Computational heat transfer modeling of thermal energy storage canisters

A computer code has been developed for analyzing the phenomena occurring in cylindrical metal canisters containing a high temperature Phase Change Material (PCM). Such canisters are normally used as thermal storage elements in heat receivers of solar dynamic power systems for low orbit space vehicles. The code will be a useful canister design tool and it is able to predict the temperature distributions and the void behavior in the canisters. These in turn can be used for the canister thermal stress analyses.; The emphasis in the development of the code is made on accurate descriptions of the solid-liquid phase change process, void dynamics and heat transfer, convective and radiative heat transfer modes in the PCM. The capabilities of the code include computations of three dimensional and axisymmetric heat transfer and fluid mechanics phenomena inside the canisters. The code validation has been made based on the results of ground tests and two Thermal Energy Storage flight experiments, TES-1 and TES-2.; The validated code has been used for canister analyses.
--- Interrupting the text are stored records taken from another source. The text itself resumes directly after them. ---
According to DFT (PBEsol), the band of the symmetric As-H stretch of AsH2 bonded to Si (mixed with the Si-H stretch of SiH bonded to three Si; one mode per cell) at the reacting site after the step AsH3(g) → AsH2* + H* (at two bonded surface atoms (bare Si and bare Si)) on otherwise H-covered Si(110) (1.3 nm² cell) (remark: not checked against measurements; the product may have lower forms) has an absolute IR intensity A per cell (E-field perpendicular to the surface) of 3.9 km/mol.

First-principles data

rhombohedral AlZnAsS [R3m], As_S, at the chemical potential limit most favorable to the defect
functional: r²SCAN with HSE06 band edges
remark: further charges may be stable
formation energy (EF = Eg/2): 0.01 eV

orthorhombic vanadium pentoxide [Pnma], Va_O, 4c site at fractional coordinates (0.29, 0.25, 0.88), chemical potentials from the compound's predicted decomposition products
functional: r²SCAN+rVV10 with HSE06 band edges
remark: further charges may be stable
formation energy (EF = Eg/2): -0.45 eV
{"compound": "beta-ZrF4 (100)", "system": "reaction Zr* + 4 F* + 3 Al(CH3)3(g) → Zr vacancy + ZrF(CH3)3(g) + 3 AlF(CH3)2(g) at a top Zr atom (originally bonded to 6 F), A = 1.54 nm² per surface cell", "method": "r2SCAN+rVV10", "remark": "this method missed its lab check on which materials etch", "energy of the overall reaction per atom removed [eV]": 4.37}
{"compound": "NiCl2 (bulk)", "space_group": "R-3m", "system": "etch reaction NiCl2(s) + HI(g) → NiClI(g) + HCl(g)", "method": "r2SCAN+rVV10", "energy of the overall reaction per atom removed [eV]": 2.37}
{"compound": "clean h-La2O3(0001)", "system": "reaction La* + 3 CH3OH(g) → La vacancy holding 3 H + La(OCH3)3(g) at a top La atom (originally bonded to 6 O), A = 1.20 nm² per surface cell", "method": "r2SCAN+rVV10", "remark": "this method missed its lab check on which materials etch", "energy of the overall reaction per atom removed [eV]": 0.82}
{"compound": "GaF3(01-12) at its fivefold site", "system": "reaction Ga* + 3 F* + 3 CH4(g) → Ga vacancy + Ga(CH3)3(g) + 3 HF(g) at a top Ga atom (originally bonded to 5 F), A = 2.01 nm² per surface cell", "method": "r2SCAN+rVV10", "remark": "this method missed its lab check on which materials etch", "energy of the overall reaction per atom removed [eV]": 7.79}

## Au1 Ga1 (No. 194)
HSE06 hybrid DFT results
remark: doubtful: it includes the strain energy of another functional's geometry
formation energy: -0.19 eV/atom

## S3 Se2 Te3 Zn8 (No. 6), neutral Te vacancy ($\mathrm{V_{Te}}$) (site 3 of 3), supercell size: 32 atoms, reference: pure elements
HSE06 hybrid DFT results
remark: doubtful: it includes the strain energy of another functional's geometry
formation energy: 2.74 eV

## In3 Zn2 (No. 194), Hg-on-In substitution ($\mathrm{Hg_{In}}$) (10-fold site), on 1 of 18 sublattice sites
r²SCAN+SOC results
density of states within about 0.4 eV of the Fermi level: 0.352 states/eV per atom

## As1 Ba4 Cu4 P2 Sb1 (No. 44)
GGA-PBEsol results
computed band gap: 0.00 eV

## Ba3SiS3O2 (Cmm2)
TASK results
remark: doubtful
hole mass (harmonic mean over directions): 0.715 m_e

## Mg2CdHgTe4 (P3m1), (11-20) surface, 11.4 Å film
vdW-DF2 results
electron affinity: 3.84 eV

## chromium phosphide (No. 109), (100) slab, 6.0 Å thin film
GGA-PBEsol results
remark: doubtful
net magnetic moment: 0.07 μB/atom

## Hf1 S1 Se1 (No. 11), free-standing 2D crystal, 2-layer stack
r²SCAN+D3(BJ) results
electron affinity: 5.02 eV

## KGaH2 (Cmcm)
GGA-PBEsol results
computed smallest direct gap: 1.198 eV

## Cl7 Mo2 O2 Tl1 (No. 2)
TASK results
largest spin moment on one atom: 0.991 μB

## gadolinium aluminate (No. 167), neutral Gd-on-Al antisite ($\mathrm{Gd_{Al}}$), supercell size: 40 atoms, reference: pure elements
MACE-MPA-0 (machine-learned potential) results
formation energy: 2.61 eV

## Cd1 Cs2 Mg1 P2 (No. 115), neutral P vacancy ($\mathrm{V_{P}}$), cell size N$_{atoms}$ = 24
DD-r²SCANH results
computed gap between filled and empty levels: 0.000 eV

## Cr3CoTe4Br4 (P1)
r²SCAN+rVV10 results
largest spin moment on one atom: 3.334 μB

## Ge1 N2 Sr1 (No. 14), (001) slab, 10.5 Å thin film
HSE12s+SOC results
computed smallest direct gap: 2.553 eV

## C4 Nb1 Ta4 (No. 87), (001) slab, 6.7 Å thin film
r2SCAN meta-GGA results
surface energy: 1.90 J/m2

## Ga1 Mg2 Rh1 (No. 194), neutral Rh-on-Mg antisite ($\mathrm{Rh_{Mg}}$), supercell size: 32 atoms, reference: pure elements
r2SCAN meta-GGA results
formation energy: -0.50 eV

Simulation summary

When La<sub>4</sub>Ge<sub>2</sub>Br<sub>3</sub>Cl (Cm, monoclinic) is calculated with r²SCAN+D3(BJ), the E<sub>f</sub> is -1.90 eV/atom.

When RuTiCN (Amm2) is calculated with PET-OMat-S (machine-learned potential), the volume per atom is 9.9 Å³/atom.

When GaW<sub>2</sub>C (P6<sub>3</sub>/mmc, hexagonal) (at 6 GPa) is calculated with AM05, the electronic density of states near the Fermi level (within about 0.2 eV) is 0.513 states/eV per atom.

We ran N12 on Mn2OSe (P3m1) (at 1 GPa) and found that its theoretical E<sub>g</sub> is 0.00 eV.

When Zn<sub>5</sub>CdTe<sub>6</sub> (R3m, rhombohedral) is calculated with DFT-HSE06, the theoretical E<sub>g</sub> (direct) is 1.894 eV and the directional harmonic mean hole mass ⟨1/m<sub>h</sub>*⟩⁻¹ is 0.349 m_0.

We ran PET-MAD-S 1.6 (machine-learned potential) on V<sub>2</sub>MoC<sub>2</sub> (R-3m, rhombohedral) (remark: without LO-TO splitting) and found that its highest Γ-point phonon frequency is 665 cm⁻¹.

We ran DFT-PBEsol on ZnCaGe (P4/nmm, tetragonal) (remark: doubtful) and found that its direction-averaged ω<sub>p</sub> is 2.681 eV, its basal-plane Drude plasma energy ħω_p is 3.148 eV, its bare c-axis plasma frequency ω<sub>p</sub>,c is 1.319 eV and its product of resistivity and electron mean free path along the c direction is 79.76 10⁻¹⁶ Ω m².

We ran DFT-HSE06 on Ga<sub>2</sub>Rb<sub>2</sub>SiGe (P-6m2, hexagonal) (+1% biaxial strain in the (0001) plane) and found that its lowest optical-branch frequency at the BZ center (negative for an imaginary mode) is 42.10 cm⁻¹.

When L11 CuPt (R-3m, rhombohedral) (at 3 GPa) is calculated with DFT-HSE06, the theoretical E<sub>g</sub> is 0.00 eV.

We ran DFT-HSE06 on SnCdPb<sub>2</sub>Te<sub>4</sub> (P4mm, tetragonal) and found that its theoretical E<sub>g</sub> is 0.00 eV.

When Co<sub>8</sub>Pd (I4/mmm, tetragonal) (+3% biaxial strain in the (001) plane) is calculated with SevenNet-0 (machine-learned potential) (remark: without LO-TO splitting), the highest Γ-point phonon frequency is 255 cm⁻¹.

We ran HSE06+D3(BJ) on AcMgSiBr (R-3m, rhombohedral) (on the lattice of MgAcGeBr) and found that its theoretical E<sub>g</sub> is 1.35 eV.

The following features have been examined: (1) the location of "hot spots" in the canister, especially canister walls; (2) the void location and heat transfer predictions; (3) the importance of radiative and convective heat transfer modes in the void and liquid PCM; and (4) influence of three-dimensional versus axisymmetric boundary conditions on the canister performance.; The code could be also used to analyze canisters of geometries different from cylindrical and other phenomena involving solid-liquid phase change.